Racism, Natural History, and Fiction

September 7, 2017 | 15 10 min read

1.
The natural history museum is a buffet of symbolism that writers of fiction find it difficult to resist: shelves upon shelves of animals, rocks, and plants are primed for metaphor, while the gruesome behind-the-scenes drama of pickling, skinning, and other acts of specimen preparation provide copious fodder for allegory. It should come as no surprise then that writers are mining the displays for material, and that the public is enthusiastic about the results. Anthony Doerr’s mega-hit novel All The Light We Cannot See, published in 2014, owed much of its charm to the young Marie-Laure, who follows her locksmith father to work everyday at the Muséum National d’Histoire Naturelle in Paris. There she wanders the halls learning about mollusks, geodes, and fossils before losing her eyesight to cataracts shortly before the start of World War II. Suddenly the boon of bringing a blind child to a natural history museum everyday becomes clear: with her father “continually placing some unexpected thing into her hands: a lightbulb, a fossilized fish, a flamingo feather,” Marie-Laure’s other senses grow stronger until she is capable of navigating through the museum, and then her Parisian neighborhood, completely blind.

All The Light is one of two books published recently in which the natural history museum plays a crucial role in the characters’ developing identity. The other, Colson Whitehead’s The Underground Railroad, allots only 20 pages to the natural history museum, but it nonetheless plays a pivotal and altogether different role; Whitehead’s natural history museum is embedded with political messages about the dark past of natural history itself. Both books made The New York Times bestseller list, meaning both reached a large audience with their very different messages about the role of natural history in fiction: one inviting the natural history museum into the discourse of the novel, skeletons and all, and the other allowing natural history to remain as so much window dressing, despite copious evidence of its role in perpetuating the violence at the heart of the novel.

2.
The oldest, most venerable institutions devoted to studying natural history have long histories of exploiting human subjects in the name of knowledge; the same museum in Paris where Marie-Laure learns about mollusks was the site of Georges Cuvier’s hypersexualized examination and dissection of Saartjie Baartman (also known as the “Hottentot Venus”) roughly a century prior. In the United States, natural history museums have been instrumental in constructing the narrative of an upstart country with copious natural resources poorly defended and cared for by indigenous tribes—resources that were only properly named, catalogued, and displayed upon the arrival of Europeans. One highly publicized story from the turn of the century—natural history’s boom years— involved Minik, an Inuit boy, who was nine years old when he and his father, Kishu, were delivered to the American Museum of Natural History by arctic explorer Robert S. Peary in 1901. Minik’s father soon died of tuberculosis after living sequestered in the museum’s attic, and curators lost no time in dissecting and preparing Kishu like a specimen, going so far as staging a fake funeral to dupe Minik into thinking they had buried his father with traditional Inuit rites on museum grounds. In reality, the museum kept his bones and, the story goes, young Minik stumbled upon his father’s skeleton mounted in a display case.
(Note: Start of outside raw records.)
Calculated properties

LDA predicts that the (101) facet of NaTlO2 in I41/amd (t_film = 12.8 Å) (remark: doubtful: it includes the strain energy of another functional's geometry) has an E_surf of 0.6 J/m^2.
PBEsol predicts that the (10-10) facet of RhCu5 in R32 (t_film = 6.4 Å) has an E_surf of 2.1 J/m^2.
Stillinger-Weber (force field) predicts that the (10-10) surface of Cd2ZnSe3 in P31m (6.3 Å film) has an E_surf of 0.8 J/m^2.
r²SCAN gives the (010) surface of Si2GeN4 in P21/m (7.4 Å film) an E_surf of 2.7 J/m^2.
HSE06 gives the (10-10) facet of AuCu2Sn3 in P-3m1 (t_film = 3.6 Å) (remark: doubtful: it includes the strain energy of another functional's geometry) an E_surf of 0.6 J/m^2.
r²SCAN gives the (110) facet of MgInSnBi in P4mm (t_film = 14.6 Å) an E_surf of 0.4 J/m^2.
PBEsol predicts that the (111) facet of L12 Ag3In (t_film = 4.8 Å) has an E_surf of 0.8 J/m^2.
HSE06 predicts that the (010) facet of VNiGe in P21/m (t_film = 8.1 Å) (remark: doubtful: it includes the strain energy of another functional's geometry) has an E_surf of 2.2 J/m^2.
r²SCAN gives the (100) facet of Ti3AuAl2 in Cmmm (t_film = 3.9 Å) an E_surf of 1.9 J/m^2.
WC gives the (110) facet of Cs2Ni3Te4 in Fmmm (t_film = 8.5 Å) (remark: doubtful: it includes the strain energy of another functional's geometry) an E_surf of 0.6 J/m^2.
r2SCAN+D3(BJ) predicts that the (010) facet of KGeF2Cl in P21/m (t_film = 8.8 Å) has an E_surf of 0.2 J/m^2.
r²SCAN predicts that the (100) facet of Cd2ZnSeTe2 in I-4m2 (t_film = 11.0 Å) has an E_surf of 0.3 J/m^2.
vdW-DF-cx predicts that the (001) facet of RhNbO4 in P2/c (t_film = 10.2 Å) (remark: doubtful: it includes the strain energy of another functional's geometry) has an E_surf of 1.8 J/m^2.
HSE06 gives the (101) facet of Ta4CoSi in P4/mcc (t_film = 5.8 Å) (remark: doubtful: it includes the strain energy of another functional's geometry) an E_surf of 3.0 J/m^2.
SG4 gives the (10-10) facet of ordered K2.5Li0.5Sb in R-3m (t_film = 8.6 Å) (remark: doubtful: it includes the strain energy of another functional's geometry) an E_surf of 0.3 J/m^2.
HSE06 predicts that the (110) facet of Ti2NbIn in Fm-3m (t_film = 9.2 Å) (remark: doubtful: it includes the strain energy of another functional's geometry) has an E_surf of 1.8 J/m^2.
BEEF-vdW gives the (10-10) facet of Ba6Pt2Au in P-31m (t_film = 20.5 Å) (remark: doubtful: it includes the strain energy of another functional's geometry) an E_surf of 0.5 J/m^2.
HSE06 predicts that the (100) facet of Cs2AgBiCl6 in I4/m (t_film = 3.8 Å) (remark: doubtful: it includes the strain energy of another functional's geometry) has an E_surf of 0.3 J/m^2.
PET-OMAD-S (machine-learned potential) gives the (10-10) facet of La2Ir in P-3m1 (t_film = 10.9 Å) an E_surf of 0.9 J/m^2.
PBEsol gives the (001) facet of CmAs in Fm-3m (t_film = 11.6 Å) an E_surf of 0.8 J/m^2.
LDA predicts that the (11-20) facet of CaZnOS in P63mc (t_film = 9.3 Å) (remark: doubtful: it includes the strain energy of another functional's geometry) has an E_surf of 0.9 J/m^2.
HSE06 predicts that the (11-20) facet of KNaGe2As2 in P3m1 (t_film = 3.8 Å) has an E_surf of 0.4 J/m^2.
SevenNet-l3i5 (machine-learned potential) gives the (010) facet of LaBiO2Se in P21/m (t_film = 8.1 Å) an E_surf of 0.5 J/m^2.
r²SCAN gives the (100) facet of MgCd2Hg2Se5 in I-4m2 (t_film = 6.5 Å) an E_surf of 0.3 J/m^2.
PBEsol predicts that the (010) surface of La4N2O3 in C2/m (7.3 Å film) has an E_surf of 1.0 J/m^2.
r2SCAN+SOC predicts that the (10-10) facet of Hf6VAs2 in P-62m (t_film = 12.7 Å) (remark: doubtful: it includes the strain energy of another functional's geometry) has an E_surf of 1.5 J/m^2.
HISS gives the (11-20) facet of AgCuAl4 in P3m1 (t_film = 7.1 Å) (remark: doubtful: it includes the strain energy of another functional's geometry) an E_surf of 1.1 J/m^2.
LDA gives the (11-20) facet of MgSc4PdCu2 in R-3m (t_film = 11.7 Å) (remark: doubtful: it includes the strain energy of another functional's geometry) an E_surf of 1.5 J/m^2.
AM05 predicts that the (110) facet of Y2Sc3 in I4/mmm (t_film = 9.5 Å) (remark: doubtful: it includes the strain energy of another functional's geometry) has an E_surf of 1.2 J/m^2.
BEEF-vdW gives the (10-10) facet of SrNiCu2Ga4 in R-3m (t_film = 3.6 Å) (remark: doubtful: it includes the strain energy of another functional's geometry) an E_surf of 0.9 J/m^2.
r²SCAN gives the (10-11) facet of Fe3SnGe in R-3m (t_film = 12.7 Å) (remark: doubtful) an E_surf of 1.2 J/m^2.
LDA gives the (110) surface of ScTi4Ir5 in P4/mmm (8.3 Å film) (remark: doubtful: it includes the strain energy of another functional's geometry) an E_surf of 2.8 J/m^2.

Baartman and Minik are just two of the more notorious instances of natural history museums exploiting indigenous people and people of color in the name of science, to say nothing of the hundreds upon thousands of nameless bones that have traveled the world in the satchels of grave robbers cum physical anthropologists. Such histories are latent within every literary natural history museum, whether or not the author consciously engages with them.
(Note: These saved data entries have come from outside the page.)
Compound  Symmetry  System  Functional  Result
Hf2 Te6 Ti1  R-3, No. 148  -  DFT-LDA  density of states within about 0.2 eV of the Fermi energy 0.456 states/eV per atom
Cu1 Pd2 Ti1  I4/mmm, No. 139  -  optB88-vdW  density of states within about 0.2 eV of the Fermi energy 0.520 states/eV per atom; mean Fermi velocity ⟨v<sub>F</sub>⟩ 3.893 10⁵ m/s
Ti2NbCuAl4  Pmmm  -  HSE  density of states within about 0.2 eV of the Fermi energy 0.308 states/eV per atom
Ag1 Au1 Ba2 Sb2  P-6m2, No. 187  -  TASK  density of states within about 0.2 eV of the Fermi energy 0.018 states/eV per atom
Cu1 In1 Sc1 Y1  F-43m, No. 216  -  r²SCAN  density of states within about 0.2 eV of the Fermi energy 0.671 states/eV per atom; mean Fermi velocity ⟨v<sub>F</sub>⟩ 3.058 10⁵ m/s; free-carrier plasma energy averaged over all directions 3.042 eV; direction-averaged resistivity scaling figure of merit (ρ<sub>0λ</sub>) 19.60 10⁻¹⁶ Ω m²
Ca4AuCu  I422  +1% biaxial strain in the (001) plane  r²SCAN  density of states within about 0.2 eV of the Fermi energy 0.688 states/eV per atom; strain-induced change in total energy 1.323 meV per atom; mean biaxial stress (tension positive) 0.688 GPa
Ba1 Cu1 P1  P6<sub>3</sub>/mmc, No. 194  -  WC  density of states within about 0.2 eV of the Fermi energy 0.147 states/eV per atom
LaCoIn5  P4/mmm  -  PBEsol+SOC  density of states within about 0.2 eV of the Fermi energy 0.402 states/eV per atom
Cd1 Ge1 N2  R-3m, No. 166  -  DFT-LDA  density of states within about 0.2 eV of the Fermi energy 0.177 states/eV per atom; mean Fermi velocity ⟨v<sub>F</sub>⟩ 2.727 10⁵ m/s; C<sub>11</sub> 105.9 GPa; C<sub>12</sub> 59.04 GPa; C<sub>13</sub> 81.20 GPa; C<sub>33</sub> 272.0 GPa
Ge2 La1 Ni1 Zn1  I-4m2, No. 119  on the lattice of LaPdZnGe2  AM05  density of states within about 0.2 eV of the Fermi energy 0.301 states/eV per atom
Al1 O4 Pt1  Cmmm, No. 65  -  GGA-PBEsol  density of states within about 0.2 eV of the Fermi energy 0.419 states/eV per atom; Voigt–Reuss–Hill shear modulus 106.6 GPa; VRH-averaged elastic modulus E 277.0 GPa; free-carrier plasma energy averaged over all directions 2.933 eV; direction-averaged resistivity scaling figure of merit (ρ<sub>0λ</sub>) 16.63 10⁻¹⁶ Ω m²; polycrystalline Poisson's ratio ν (Hill average) 0.299
As3 In4 N1  Amm2, No. 38  -0.75% biaxial strain in the (001) plane  v2-sregTM  density of states within about 0.2 eV of the Fermi energy 0.145 states/eV per atom
Ga1 Mg1 Ru1  Pmmm, No. 47  +0.8% biaxial strain in the (100) plane  HISS  density of states within about 0.2 eV of the Fermi energy 0.298 states/eV per atom; mean Fermi velocity ⟨v<sub>F</sub>⟩ 7.718 10⁵ m/s; strain-induced change in total energy 1.405 meV per atom; mean biaxial stress (tension positive) 1.512 GPa
Ba1 Cd4 La1  F-43m, No. 216  on the lattice of BaMg4La  r²SCAN  density of states within about 0.2 eV of the Fermi energy 0.737 states/eV per atom; free-carrier plasma energy averaged over all directions 3.739 eV; direction-averaged resistivity scaling figure of merit (ρ<sub>0λ</sub>) 18.44 10⁻¹⁶ Ω m²
Ge2 Y3  R-3m, No. 166  -  optB88-vdW  density of states within about 0.2 eV of the Fermi energy 1.368 states/eV per atom
Hf2NbAs  P4/mmm  -  rSCAN  density of states within about 0.2 eV of the Fermi energy 0.518 states/eV per atom; mean Fermi velocity ⟨v<sub>F</sub>⟩ 4.429 10⁵ m/s
C1 Ga1 Mo2  C2/m, No. 12  -  HSE  density of states within about 0.2 eV of the Fermi energy 0.689 states/eV per atom; mean Fermi velocity ⟨v<sub>F</sub>⟩ 4.079 10⁵ m/s
Ir1 Mo1 Ru5 W1  Amm2, No. 38  -  DFT-LDA  density of states within about 0.2 eV of the Fermi energy 0.865 states/eV per atom
Nb2 S1  P4/nmm, No. 129  +2% uniaxial strain along [110]  DFT-LDA  density of states within about 0.2 eV of the Fermi energy 0.656 states/eV per atom; strain-induced change in total energy 5.176 meV per atom; stress along the uniaxial loading direction (positive for tension) 5.078 GPa
Lu1 Zn6 Zr1  P-6m2, No. 187  -  GGA-PBEsol  density of states within about 0.2 eV of the Fermi energy 0.394 states/eV per atom
Ag2 In1  R3m, No. 160  -  HSE  density of states within about 0.2 eV of the Fermi energy 0.261 states/eV per atom
Mo4 Nb2 W3  P-3m1, No. 164  -1% biaxial strain in the (0001) plane  HSE  density of states within about 0.2 eV of the Fermi energy 0.306 states/eV per atom; strain-induced change in total energy 4.297 meV per atom; mean biaxial stress (tension positive) -4.212 GPa
C2 Ge1 Si5  Amm2, No. 38  on the lattice of SnSi5C2  GGA-PBEsol  density of states within about 0.2 eV of the Fermi energy 0.217 states/eV per atom
Au1 Ga2 In1  P4/mmm, No. 123  on the lattice of AuInSn2  HSE  density of states within about 0.2 eV of the Fermi energy 0.385 states/eV per atom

In The Underground Railroad, Whitehead confronts the racism of the 19th-century natural history museum head on, and uses it to make a point about the African-American subject in the popular American imagination. Cora, who’s living in a South Carolina boarding house for black women after escaping enslavement on a Georgia plantation, is recommended for employment in the Museum of Natural Wonders by her house proctor (an institution apparently imagined by Whitehead as an amalgam of various 19th-century natural history museums) because she has “adapted” better than her housemates. But Cora isn’t wanted at the museum for her manual labor, as she assumes, but as a “type” to be employed by Mr. Fields, the curator of “Living History.” As a living exhibit, Cora pantomimes an imagined version of her history for a white public in three dioramas: “Scenes from Darkest Africa,” “Life on the Slave Ship,” and “Typical Day on the Plantation.” For hours at a time she plays her part, sometimes across from white mannequins (the white people on display are always dummies, never real people) while museum-goers file past. Having lived the horrors of a plantation while in bondage, Cora questions Mr. Fields on the inaccuracies of his exhibit:

Mr. Fields did concede that spinning wheels were not often used outdoors, at the foot of a slave’s cabin, but countered that while authenticity was their watchword, the dimensions of the room forced certain concessions. Would that he could fit an entire field of cotton in the display and had the budget for a dozen actors to work it. One day perhaps.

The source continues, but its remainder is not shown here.